An article published in my hometown newspaper, Sarasota Herald Tribune, exposed the stark disparities in sentencing for Black youth. 84% of juveniles sentenced to life without parole for non-homicide offenses in Florida were African-American. When I read this startling statistic my eyes almost jumped out of my head. It’s not that I didn’t believe it. The criminal justice system has historically been as fair to Blacks as Fox News is to reporting. What bothered me the most was that when I sat back and thought about it, I had not heard any policymakers in my home state address this issue directly.
We all know that Blacks make up a disproportionate number of inmates in prison, but why is this? Why is it that Black men are 12 times more likely than White men to be imprisoned on drug charges? Why is it that a Black male in Florida is facing a life sentence for a non-homicidal home invasion he committed when he was 17? The juvenile justice system was set up for rehabilitation and protection of children. Now legislatures and Americans treat the juvenile justice system as a way to “protect communities” from the very same juveniles that they are supposed to be helping, not punishing. The criminal justice system’s goal is to punish the guilty, but this is what we are doing to juveniles. While I understand that juveniles are just as capable of committing heinous crimes as adults; why is it that Florida sees no hope for rehabilitation? Last Spring, the Florida legislature struck down a bill that would allow juvenile sentenced to life in non-homicidal cases a chance for parole. Many of the young folks that this decision affects are Black.

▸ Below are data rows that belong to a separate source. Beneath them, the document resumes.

crystal, symmetry, system, measured, functional, remark, result
Li2AlInSeS3, P1, -, -, r2SCAN+D4, doubtful: it includes the strain energy of another functional's geometry, E_form -1.3 eV/atom
Mg5SSe4, I4/mmm, -, -, LDA, -, mean high-frequency relative permittivity 6.510; orientationally averaged refractive index in the long-wavelength limit 2.551; birefringence Δn (ne − no) -0.005
Cu3Au-type Pt3Mg, -, -, -, HSE06, -, lowest optical phonon frequency at Γ (imaginary shown as negative) 120.7 cm⁻¹
WZ aluminum arsenide, -, -3.6% axial strain in the [0001] direction, unstrained AlAs (F-43m): volume 22.67 Å³/atom (diffraction), PET-OMat-S (machine-learned potential), -, atomic volume 23 Å^3/atom
AgCuZnSiTeSe3, P1, -, -, HSE06, -, highest Gamma-point phonon wavenumber of the calculated cell 391.1 cm⁻¹; mixing enthalpy with respect to I-4 AgCuZnSiSe4 and I-4 AgCuZnSiTe4 11.02 meV atom⁻¹
Cs3AgBr4, Pm-3m, -, -, LDA, -, shear modulus (VRH average) 6.97 GPa; Young's modulus (Voigt–Reuss–Hill average) 18.77 GPa; highest Gamma-point phonon wavenumber of the calculated cell 122.3 cm⁻¹; Hill-averaged Poisson ratio 0.347; longitudinal acoustic velocity (polycrystalline average) 2.584 km s⁻¹; transverse acoustic velocity vT in polycrystalline form 1.251 km s⁻¹
Pb5Se4Te, R3m, -, -, PBEsol, doubtful, mean high-frequency relative permittivity 8.516; orientationally averaged refractive index in the long-wavelength limit 2.918
nickel(II) orthosilicate (Ni2SiO4), Fd-3m, +1.6% isotropic strain within the (110) plane, -, HSE06, -, calculated energy band gap 4.5 eV
La2AsSe, R-3m, -, -, vdW-DF3-opt1, doubtful: it includes the strain energy of another functional's geometry, E_form -1.9 eV/atom
MgHfPd2, Cmmm, -, -, r2SCAN+rVV10, -, atomic volume 17 Å^3/atom
Rb2CdZrO4, I-4, -, -, optB86b-vdW, -, reciprocal of the direction-averaged inverse hole effective mass 3.146 m0
Sr2Rh, Fm-3m, -, -, optPBE-vdW, without LO-TO splitting, highest optical phonon frequency at Γ 126 cm⁻¹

Instead of throwing every Black juvenile delinquent in prison for the rest of their life for committing a crime, why not give them the rehabilitation they need in a juvenile facility? For all the “fiscally conservative” legislators who whine about the lack of solvency in the state budget, it would be a smart idea to reduce the population of our prisons. Although Governor Rick Scott has stated that he would like to slash that Department of Corrections spending down by a whopping $1 billion by cutting prison employee salaries, reducing health care costs and expanding inmate run organic gardens; there has been no mention about examining and addressing the glaring racial disparities among youth of color in the criminal justice system. Florida has the largest number of youth (over 70%) in the United States, serving life or many years of prison terms, all without parole, for crimes committed that did not include murder. In fact, one report shows that no other prisoner in the United States is serving a life sentence without parole for a juvenile burglary conviction. Although Blacks only make up 16% of Florida’s population, they make more than three quarters of youth who are serving life without parole for non-violent crimes.

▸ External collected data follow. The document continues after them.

Calculated properties

B3LYP-D4/C-PCM with 12 explicit outer waters gives aqueous [BiCl4(H2O)2]⁻ (octahedral, singlet) an average Bi–Cl bond length of 2.751 Å, a mean bond length ⟨Bi–O_w⟩ of 2.491 Å, a number of hydrogen bonds donated to outer-sphere water molecules of 4 and a number of H-bonds accepted from outer-shell waters of 10.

{"formula": "rhombohedral NiLaO3", "case": "Te_Ni center, 7.14% Te", "xc": "r2SCAN", "unit cell dimension a [Å]": 5.511, "c-axis lattice parameter [Å]": 13.18, "⟨d⟩ from the doped site to its 6 NNs [Å]": 1.909, "relative change in volume per atom [%]": 2.538}
{"formula": "zinc-blende MgSe", "sg": "F-43m", "case": "Mo_Mg center, 1 in 27", "xc": "PBEsol", "substitution energy [eV]": 5.08}
{"formula": "monoclinic CoFe5", "sg": "P2/m", "xc": "r2SCAN", "B0 [GPa]": 192}
{"formula": "tetragonal Au3Hf2", "sg": "P4/nmm", "case": "(101) face, 10.2 Å film", "xc": "r2SCAN", "work function [eV]": 3.88}
{"formula": "Hf3Fe2In3", "sg": "P31m", "xc": "BLYP", "DOS within ~0.4 eV of EF [states/eV per atom]": 0.786}
{"formula": "orthorhombic SnPd2P", "sg": "Pnma", "case": "(100) face, 13.8 Å film", "xc": "r²SCAN+SOC", "DOS within ~0.2 eV of EF [states/eV per atom]": 0.386}
{"formula": "BaSr2V2O8", "sg": "R3m", "xc": "MS0", "hole eff. mass (directional harmonic avg.) [m0]": 2.425}
{"formula": "trigonal WNbSi3C5", "sg": "P3m1", "case": "Ta_Nb center, 1 in 4", "xc": "BLYP", "DOS within ~0.4 eV of EF [states/eV per atom]": 0.303}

Computed values

Crystal; Functional; Remark; Work of separation [J m⁻²]
P4/mmm FePt(101) on R-3c RhF3(11-20); r2SCAN+rVV10; this method failed a lab check: work of separation; 2.52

Simulation summary

formula & method & remark & E$_{TS}$ − E$_{IS}$, with the adsorbed reactant as initial state [eV] \\
\hline
bond-breaking step that turns adsorbed CHOH into adsorbed COH plus hydrogen adatom on Co/Si-terminated CoSi$_{2}$(110) & r2SCAN+rVV10//rev-vdW-DF2 & the same calculation in rev-vdW-DF2 missed its lab check & 1.02 \\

The Juvenile Justice and Delinquency Prevention Act (JJDP) of 1974 requires states to address the overrepresentation of minorities in juvenile detention facilities. Approximately 42 states have complied. Although Florida is one of the states that has technically complied, the conspicuous racial disparities still existent in the criminal justice system suggest that state policymakers are either dragging their feet or ignoring the problem all together. It costs more to keep a child incarcerated than it does to send them to college. Why not implement community oriented programs to deter kids from committing crime? Instead of adding more names to the exploding rolls in the criminal justice system, why not find innovative ways to destroy the school to prison pipeline, that far too often operates undisturbed in Black and Brown communities?

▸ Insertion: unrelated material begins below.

First-principles data

Calculations on the band of the umbrella of GeH3 bonded to Ge (one mode per cell) at the reacting site after the step GeH4(g) → GeH3* + H* (at the two atoms of one dimer (bare Si and bare Ge)) on Si(001)-(2×1):H surface (termination intact outside the sites involved) (simulation cell of 2.4 nm²) with rev-vdW-DF2 (remark: the product may have lower forms) yield a harmonic normal-mode frequency of 744 cm^-1.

In order to truly achieve an equitable society in which all of our nation’s children have a fair shot at being productive citizens, our state legislatures need to stop acting delusional and use restorative justice as a means to treat and rehabilitate youth. Schooling, job training, mental health treatment, and follow up counseling are all non-punitive ways to both stem the tide of Black youth incarceration and save state dollars required to house, feed, and cloth inmates. Reallocating state government money from incarceration to programs that provide help and skills to enable youth to become mentally and socially stable citizens is the only we can begin to close the racial disparities in the criminal justice system.